Reputation: 3122
Need to find unique string values that are in list field.
The question is similar to ElasticSearch - Return Unique Values but now field values are lists
Records:
PUT items/1
{ "tags" : ["a", "b"] }
PUT items/2
{ "tags" : ["b", "c"] }
PUT items/3
{ "tags" : ["a" "d"] }
Query:
GET items/_search
{ ... }
# => Expected Response
["a", "b", "c", "d"]
Is there way to make such search?
Upvotes: 0
Views: 415
Reputation: 945
Good news! We can use the exact same aggregation as the one used in the SO post you linked to in the description. In fact, if we were submitting a list of numeric values, our work would be done already! However the main difference between this question and the question you referenced is that you are using a "string" type.

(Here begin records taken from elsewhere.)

r2SCAN+D3 run on tetragonal LaOCl in P4/nmm finished: energy of formation = -3.57 eV/atom; vs experimental value: formation enthalpy -3.493 eV/atom
vdW-DF-cx run on monoclinic BeAl6O10 (beryllium hexaaluminate) in P21/c, #14 finished: energy of formation = -3.14 eV/atom; vs experimental value: BeAl6O10 (phase not stated): formation enthalpy -1342.6 kcal/mol (298 K)
r2SCAN+D4 run on bunsenite (nickel oxide) finished: energy of formation = -1.20 eV/atom; vs experimental value: formation enthalpy -240.6 kJ/mol (298 K, composition NiO1.005)
SCAN run on rock-salt CsF in Fm-3m finished: volume = 26.8 Å³/atom; vs experimental value: volume 27.11 Å³/atom (diffraction)
DFT-LDA run on beta-magnesium molybdate finished: energy of formation = -2.56 eV/atom; vs experimental value: formation enthalpy -329.9 kcal/mol, or -2.384 eV/atom (298 K)
DFT-LDA run on hexagonal Gd1 Ru2 in P63/mmc, #194 finished: energy of formation = -0.24 eV/atom; vs experimental value: formation enthalpy -65.1 kJ/mol (powder, direct synthesis calorimetry)
revPBE+D3 run on orthorhombic GdMnO3 (gadolinium manganite) in Pnma, #62 finished: lattice constant a = 5.650 Å, lattice constant b = 7.611 Å, lattice constant c = 5.319 Å; vs experimental value: a = 5.318, b = 5.866, c = 7.431 Å (orthorhombic distorted perovskite (Pbnm), single crystal, Pbnm setting, on the paper's own axes)
r2SCAN-L run on Ni2P in P-62m finished: net moment = 0.00 μB/atom
HSEsol run on pyrochlore ytterbium titanate finished: volume = 11.1 Å³/atom; vs experimental value: volume 11.68 Å³/atom (diffraction)
GGA-PBEsol run on C15 NbCr2 finished: spin moment of Nb = 0.00 μB, spin moment of Cr = 0.00 μB
MS2 run on monoclinic Li(H2SeO3)(HSeO3) (lithium trihydrogen selenite) in Pc, #7 finished: lattice constant a = 5.481 Å, lattice constant b = 8.073 Å, lattice constant c = 7.165 Å, cell angle β = 123.10 degrees
rVV10 run on corundum-type Ti2O3 in R-3c finished: volume = 10.7 Å³/atom; vs experimental value: volume 10.53 Å³/atom (diffraction)
BEEF-vdW run on andradite (Ca3Fe2Si3O12) finished: volume = 11.4 Å³/atom; vs experimental value: volume 10.95 Å³/atom (200 K, diffraction)
HSE06 with spin-orbit coupling run on cubic IrSb3 (iridium triantimonide) in Im-3, #204, r²SCAN-relaxed geometry finished: calculated least direct gap = 0.69 eV
optB88-vdW run on half-Heusler TiNiSb finished: spin moment of Ti = 0.00 μB
r2SCAN with spin-orbit coupling run on monoclinic As1 I1 Se1 in P21/c, #14, after r2SCAN+rVV10 structural relaxation finished: calculated band gap = 1.55 eV
revPBE, Reuss's bound, as under hydrostatic pressure run on YCrO4 in I41/amd finished: bulk modulus = 110 GPa; vs experimental value: bulk modulus 136 GPa (zircon, powder, 300 K, high-pressure XRD)
HISS run on alpha-ThSi2-type LaSi2 in I41/amd, on the r2SCAN structure finished: calculated band gap = 0.00 eV; vs experimental value: band gap 0 eV (tetragonal, a metal, no gap)
r2SCAN+D3 run on CuAs2O4 in P42/mbc (remark: without LO-TO splitting) finished: top optical phonon = 788 cm-1; vs experimental value: highest zone-centre phonon 806.4 cm⁻¹ (tetragonal trippkeite (schafarzikite type), 295 K, Raman spectroscopy)
GGA-PBEsol run on orthorhombic calcium metagermanate perovskite finished: bulk modulus = 184 GPa; vs experimental value: bulk modulus 198 GPa (perovskite, isotropic aggregate)
rVV10 run on PdH in Fm-3m finished: energy of formation = -0.01 eV/atom
r²SCAN run on pyrite-type manganese disulfide (remark: in its own antiferromagnetic order) finished: net moment = 0.00 μB/atom
optB88-vdW run on hexagonal Ti3SiC2 (titanium silicon carbide) in P63/mmc, #194 finished: net moment = 0.00 μB/atom
PBE+D3 run on orthorhombic Lu1 Ni1 Si3 in Cmmm, #65 finished: lattice constant a = 3.851 Å, lattice constant b = 20.723 Å, lattice constant c = 3.842 Å
revPBE run on MnB4 in P21/c finished: net moment = 0.00 μB/atom
vdW-DF-cx run on half-Heusler TiPtSn finished: lattice constant a = 6.163 Å; vs experimental value: a = 6.16 Å (diffraction)
r²SCAN run on cubic YB6 (yttrium hexaboride) in Pm-3m, #221 finished: elastic constant C33 = 482 GPa, elastic constant C44 = 39.1 GPa, elastic constant C66 = 39.1 GPa
vdW-DF3-opt2 run on rock-salt TiC in Fm-3m finished: energy of formation = -0.94 eV/atom; vs experimental value: formation enthalpy -184.1 kJ/mol (NaCl type, 298 K)
r2SCAN with independent particles and G0W0's gap run on AlN (aluminum nitride), r²SCAN-relaxed geometry finished: electronic permittivity = 3.78; vs experimental value: electronic permittivity 4.6
revPBE+D3 run on KEuGeS4 in P21 finished: lattice constant a = 6.587 Å, lattice constant b = 6.409 Å, lattice constant c = 8.671 Å, cell angle β = 108.74 degrees
revPBE run on Ag8GeS6 in Pna21 (remark: it relaxed far from the starting structure) finished: lattice constant a = 15.448 Å, lattice constant b = 7.774 Å, lattice constant c = 10.947 Å; vs experimental value: a = 15.147, b = 7.47, c = 10.585 Å (298 K, powder XRD, on the paper's own axes)
revPBE+D3 run on α-manganese arsenide in P63/mmc, #194 finished: energy of formation = -0.29 eV/atom; vs experimental value: formation enthalpy -57.7 kJ/mol (NiAs type, 298 K)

It is useful to know that in more recent versions of elasticsearch, there are two ways to represent "strings" in elasticsearch and that type is actually not referred to as a string any more. Using the keyword type will treat the entire text as a single token, while using the text type will apply an analyzer to break the text up into many different tokens and build an index with those tokens.
For example, the string "Foxes are brown" can be represented as "foxes are brown"
or ["foxes", "are", "brown"]
in the index. In your case, tags should be treated as a keyword so we'll need to tell elasticsearch that that field is a keyword
and not text
which is the default.
NOTE: Using the keyword type whenever possible will alleviate the issue of needing to allow elasticsearch to set fielddata to true, which uses up a lot of memory in your cluster if this aggregation is used much. Tags and ordinal data are good candidates for the keyword type.
Anyways, let's get to the real stuff eh?
First, you're going to want to set the mapping for tags in the items as a keyword type.
curl --request PUT \
--url http://localhost:9200/items \
--header 'content-type: application/json' \
--data '{
"mappings": {
"item": {
"properties": {
"tags" : { "type": "keyword" }
}
}
}
}
'
Then you're going to run the aggregation similar to the aggregation in the post you referenced.
curl --request POST \
--url http://localhost:9200/items/item/_search \
--header 'content-type: application/json' \
--data '{
"size": 0,
"aggregations": {
"tags_term_agg": {
"terms": {
"field": "tags"
}
}
}
}'
Your response should looks something like this.
{
"took": 24,
"timed_out": false,
"_shards": {
"total": 5,
"successful": 5,
"skipped": 0,
"failed": 0
},
"hits": {
"total": 3,
"max_score": 0.0,
"hits": []
},
"aggregations": {
"tags_term_agg": {
"doc_count_error_upper_bound": 0,
"sum_other_doc_count": 0,
"buckets": [
{
"key": "a",
"doc_count": 2
},
{
"key": "b",
"doc_count": 2
},
{
"key": "c",
"doc_count": 1
},
{
"key": "d",
"doc_count": 1
}
]
}
}
}
Upvotes: 1